__Source text__:
=== Section Start ===
I have to haul 2 canoes to Wabakimi in a month. I am taking a Nissan Frontier crew cab with a 5' bed. The truck has a cap and I have a Thule rack with max bar widths of 60". Both bars being on the 5' cap leaves a small distance between them to secure the canoe. I have another cross bar for cab so I can get three mounting points the length of the canoe fore to aft. Canoes are 36" and 32" wide.

Issue is I need longer bars and they are not available from Thule. I have heard, and read about people using metal and wood rods and attached them to their existing bars to achieve the correct wingspan. While this seems a bit freaky to me, it didn't seem to be an issue at all for those that have done this.

So is this a recommended (in a pinch) process, and if so, what material did you use and how did you attach it - zip ties, duct tape, hose clamps, all the above?

Thank you.
 
I'd use 3/4" black galvanized pipe from the hardware store and probably hose clamp it into place. You'll be fine. Even 3/4" electrical conduit would work fine in this application as there won't be much hanging past the end of your Thule bars.

You could also buy square tubing similar in size to your Thule bars and bolt it on top of the current bar.

I'd skip the 3rd mounting point if possible. I've hauled canoes on DIY rack setups with more than 2 cross bars and it's a pain trying to find something the right thickness to act a a shim since the natural arch of the gunwales won't sit directly on the middle bar.

Alan
 
It's not a truck - but the squared timber (4x6cm) works!

I tied the squared timbers to the existing roof beams with narrow straps. Zip ties should also work. However, I would then use two zip ties crossing over each other at each fixing point.

P1000647.jpg . P1000648.jpg . P1000649.jpg

P1000650.jpg . P1000651.jpg .P1000654.jpg .P1000655.jpg

or fixed to a trailer with hose clamps as shown here.

P1000730.jpg . P1000734.jpg . P1000735.jpg . P1000738.jpg

Everything worked well and held up. Even longer distances on the highway.

The only problem is that the beams stick out further and you can bump your head. Now guess why I'm writing this! ;)
=== Section End ===
__Things to do__:
1. Check these statements against the canoe rack discussion above, giving yes or no for each along with the deciding words, quoted exactly: (a) The truck to be used for the Wabakimi trip has a 6' bed. (b) The two canoes are 36" and 32" wide. (c) One reply advises leaving out the 3rd mounting point if possible.
2. According to the canoe rack discussion, what were the squared timbers tied to the existing roof beams with?

__Record excerpts__:
=== Section Start ===
crystal & space group & method & shear modulus G [GPa] & tensile modulus [GPa] & Poisson's coefficient ν & D_calc [g/cm^3] & bulk modulus (K) [GPa] & universal anisotropy index A^U & measured \\
\hline
Mn₆O₁₁F & Amm2, #38 & r²SCAN+U & 106 & 274 & 0.29 & 5.08 & 221 & 1.9 & - \\
Ba2Ca2BiSbS & I4mm & r²SCAN+rVV10 & 25.3 & 62.0 & 0.23 & 4.80 & 37.7 & 0.72 & - \\
Sb₂S₆O₂₁ & P1̄, #2 & r²SCAN+rVV10 & 15.5 & 38.9 & 0.25 & 3.35 & 25.1 & 1.8 & - \\
MnGe₂ & I4/mcm, #140 & r²SCAN & 65.7 & 158 & 0.20 & 7.29 & 88.1 & 0.39 & - \\
Sc3MnGa2 & Cmmm & r²SCAN & 40.2 & 103 & 0.28 & 4.82 & 78.5 & 2.5 & - \\
AgLa₂O₄ & I4/mmm, #139 & r²SCAN & 55.4 & 146 & 0.31 & 7.00 & 125 & 1.8 & - \\
TiZrPb₂O₆ & R3, #146 & r²SCAN & 32.0 & 86.0 & 0.34 & 7.93 & 88.5 & 10 & PbZr0.5Ti0.5O3 (alloy): shear modulus 30 GPa (ceramic, sample possibly porous), bulk modulus 76 GPa (ceramic, sample possibly porous) \\
kesterite SnZnAg₂Te₄ & - & r²SCAN+rVV10 & 15.3 & 41.4 & 0.35 & 5.98 & 46.6 & 0.92 & - \\
Ag8Te3Se & P1 & r²SCAN & 11.1 & 30.6 & 0.37 & 7.84 & 36.9 & 1.3 & - \\
Fe₆La₁₂Ge & Im3̄, #204 & r²SCAN & 11.1 & 30.1 & 0.36 & 6.43 & 35.6 & 0.51 & - \\
La3Rh7Zn2 & R-3m & r²SCAN & 45.3 & 123 & 0.36 & 9.79 & 146 & 0.90 & - \\
GaP3O9 & Cc & r²SCAN & 53.9 & 129 & 0.19 & 3.26 & 67.6 & 0.25 & - \\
=== Section End ===
__Results for the exercise__:
1.
(a) No: "a Nissan Frontier crew cab with a 5' bed"
(b) Yes: "Canoes are 36" and 32" wide."
(c) Yes: "I'd skip the 3rd mounting point if possible."

2. Narrow straps.